Update a chunk by chunk ID.

This method updates both the text content and metadata of a chunk.

Fails on chunk not found.

Parameters:

Name Type Description Default
element dict[str, Any]

The updated chunk data. Should follow the Element structure with 'text' and 'metadata' keys. Metadata must include 'file_id' and 'chunk_id'.

required
**kwargs Any

Additional keyword arguments for customization.

{}

Returns:

Type Description
dict[str, Any]

dict[str, Any]: The response from the update process. Should include: 1. success (bool): True if update succeeded, False otherwise. 2. error_message (str): Error message if update failed, empty string otherwise. 3. chunk_id (str): The ID of the updated chunk.

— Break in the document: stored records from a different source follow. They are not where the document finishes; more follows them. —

formula, space group, method, remark, result
Cs2KCuF6, Fm-3m, hybrid DFT (HSE06), without LO-TO splitting, ω_max(Γ) 493 cm-1
ZnRh2Mo, "P4/mmm, No. 123", vdW-DF2, -, elastic stiffness c13 120.0 GPa; elastic stiffness c33 204.8 GPa; elastic stiffness c44 87.67 GPa; ν (Hill average) 0.292; longitudinal wave velocity of the polycrystalline aggregate 5.189 km s⁻¹; polycrystalline shear wave velocity 2.812 km s⁻¹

H7 Hf2 O1 Zr2 in Cmm2, superlattice with 1/1 periodicity
functional: SCAN
theoretical band gap: 0.00 eV

Ni2InSb in Pmn21
functional: LDA
remark: doubtful: it relaxed to a cell whose proportions differ from the given one's by over 8%
theoretical band gap: 0.00 eV

ordered Zn$_{0.25}$Cd$_{0.25}$Hg$_{0.5}$S in Pm, superlattice with 3/3 periodicity
functional: PW91
hole mass (harmonic mean over directions): 0.183 m_e

ordered Mo$_{0.5}$W$_{0.5}$SiC$_{2}$ in P3m1, superlattice with 1/1 periodicity
functional: WC
density of states within about 0.4 eV of the Fermi level: 0.404 states/eV per atom

NbS2, sheet, two layers, turned 180°, S over a hollow
functional: rev-vdW-DF2
density of states within about 0.2 eV of the Fermi level: 0.884 states/eV per atom
binding energy of the two layers: 0.432 J/m²

Sc2 Se1 Te2, freestanding sheet, bilayer, parallel stacking, Te over Sc
functional: LDA
remark: doubtful
electron affinity: 5.20 eV

WSe$_{2}$ (tungsten diselenide), freestanding sheet, bilayer, parallel stacking, Se over Se
functional: PBE+D3(BJ)
electron affinity: 3.60 eV

ZrHfCN in P4/mmm
functional: MACE-MPA-0 (machine-learned potential)
elastic constant C44: 165.4 GPa
highest zone-centre vibration of the computed cell: 467.6 cm⁻¹
Poisson's ratio (Hill average): 0.227
longitudinal speed of sound in a polycrystal: 7.276 km/s
transverse speed of sound in a polycrystal: 4.323 km/s
elastic Debye temperature: 618.4 K

H3 In1 Mg1 in Pm$\bar{3}$m
functional: PBE
density: 3.733 g/cm³
mean distance to the nearest neighbour: 2.157 Å
lattice constant a: 3.984 Å
mean distance from In to its 12 nearest neighbours: 2.817 Å

Al4 Cu1 Ni1 Rh1 Ru1 in Pmm2, superlattice with 1/1 periodicity
functional: SCAN
density of states within about 0.4 eV of the Fermi level: 0.407 states/eV per atom

S1 Se1 Sn1, freestanding sheet, bilayer, 180° twist, S on top of S
functional: optB86b-vdW
remark: doubtful
electron affinity: 5.30 eV

C1 Mo1 Ti1 in P3m1
functional: r2SCAN
remark: doubtful: it includes the strain energy of another functional's geometry
formation energy: -0.55 eV per atom

ordered CdS$_{0.25}$Se$_{0.5}$Te$_{0.25}$ in Pmmm
functional: r2SCAN
density of states within about 0.4 eV of the Fermi level: 0.158 states/eV per atom

Eu4SeSTe2 in P4/mmm, 1 + 1 superlattice
functional: LDA (VWN)
magnetic moment: 3.48 μB per atom

Bi2Se3, sheet, two layers, parallel, Se over Se
functional: PBE+D3(BJ)
binding energy of the two layers: 0.222 J/m²

ordered In$_{0.5}$Ga$_{0.5}$S, freestanding sheet, bilayer, 180° twist, S on top of S
functional: PET-OMat-S+D3(BJ) (machine-learned potential)
binding energy of the two layers: 0.186 J/m²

First-principles data

Within PBEsol, tetragonal Al2 Cu1 Ni1 [P4/mmm] (remark: without LO-TO splitting) is found to have an ω_max(Γ) of 351 cm^-1.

Simulation summary

Q: What does r²SCAN give for Ru3Ta (space group Pm-3m, #221)?
A: The resistivity rise at 300 K is 0.36 % per K, the resistivity at 77 K is 2.0 μΩ cm, the resistivity of 8nm wire along best of three axes at 300 K is 19 μΩ cm, the current weighted mean free path at 300 K is 5.0 nm, the Drude lifetime at 300 K is 6.0 fs and the electronic thermal conductivity by Wiedemann Franz at 300 K is 57 W/(m K).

LaHfAs (lanthanum hafnium arsenide) (P4/nmm) by PET-MAD-S 1.6 (machine-learned potential) => volume 24.3 Å³ per atom
Na5CsH4F2 (Cmmm) by LDA => volume 16.2 Å³ per atom
K3ClBr2 (P-3m1) by HSE => volume 35.3 Å³ per atom
Pb5Si3 (lead silicide) (Cm) by r²SCAN+SOC => volume 32.5 Å³ per atom
SrCdO2 (strontium cadmium oxide) (P4/mmm) by GGA-PBEsol => volume 14.8 Å³ per atom
Ba2TiSnS6 (barium titanium tin sulfide) (Fm-3m) by GGA-PBEsol => volume 23.2 Å³ per atom
Zn8SeTe7 (P-4m2) by r²SCAN+D3(BJ)-ATM => volume 27.4 Å³ per atom
CaAg3Al2 (Cmmm) by LDA => volume 18.4 Å³ per atom
AlGa2Ge (aluminum gallium germanide) (P4/mmm) by MS-B86bl => volume 17.7 Å³ per atom
YPd3Ga4 intermetallic (P4/mmm) by PET-OMat-S (machine-learned potential) => volume 18.7 Å³ per atom
CdHgZn3Se5 (cadmium mercury zinc selenide) (Imm2) by GGA-PBEsol => volume 24.6 Å³ per atom
CdSnSeTe (P4mm) by HISS => volume 28.1 Å³ per atom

update_chunk_metadata(chunk_id, file_id, metadata, **kwargs) abstractmethod

Update metadata for a specific chunk.

This method patches new metadata into the existing chunk metadata. Existing metadata fields will be overwritten, and new fields will be added.

Fails on chunk not found.

Parameters:

Name Type Description Default
chunk_id str

The ID of the chunk to update.

required
file_id str

The ID of the file the chunk belongs to.

required
metadata dict[str, Any]

The metadata fields to update. Only the provided fields will be updated; other existing metadata will remain unchanged.

required
**kwargs Any

Additional keyword arguments for customization.

{}

Returns:

Type Description
dict[str, Any]

dict[str, Any]: The response from the update process. Should include: 1. success (bool): True if update succeeded, False otherwise. 2. error_message (str): Error message if update failed, empty string otherwise.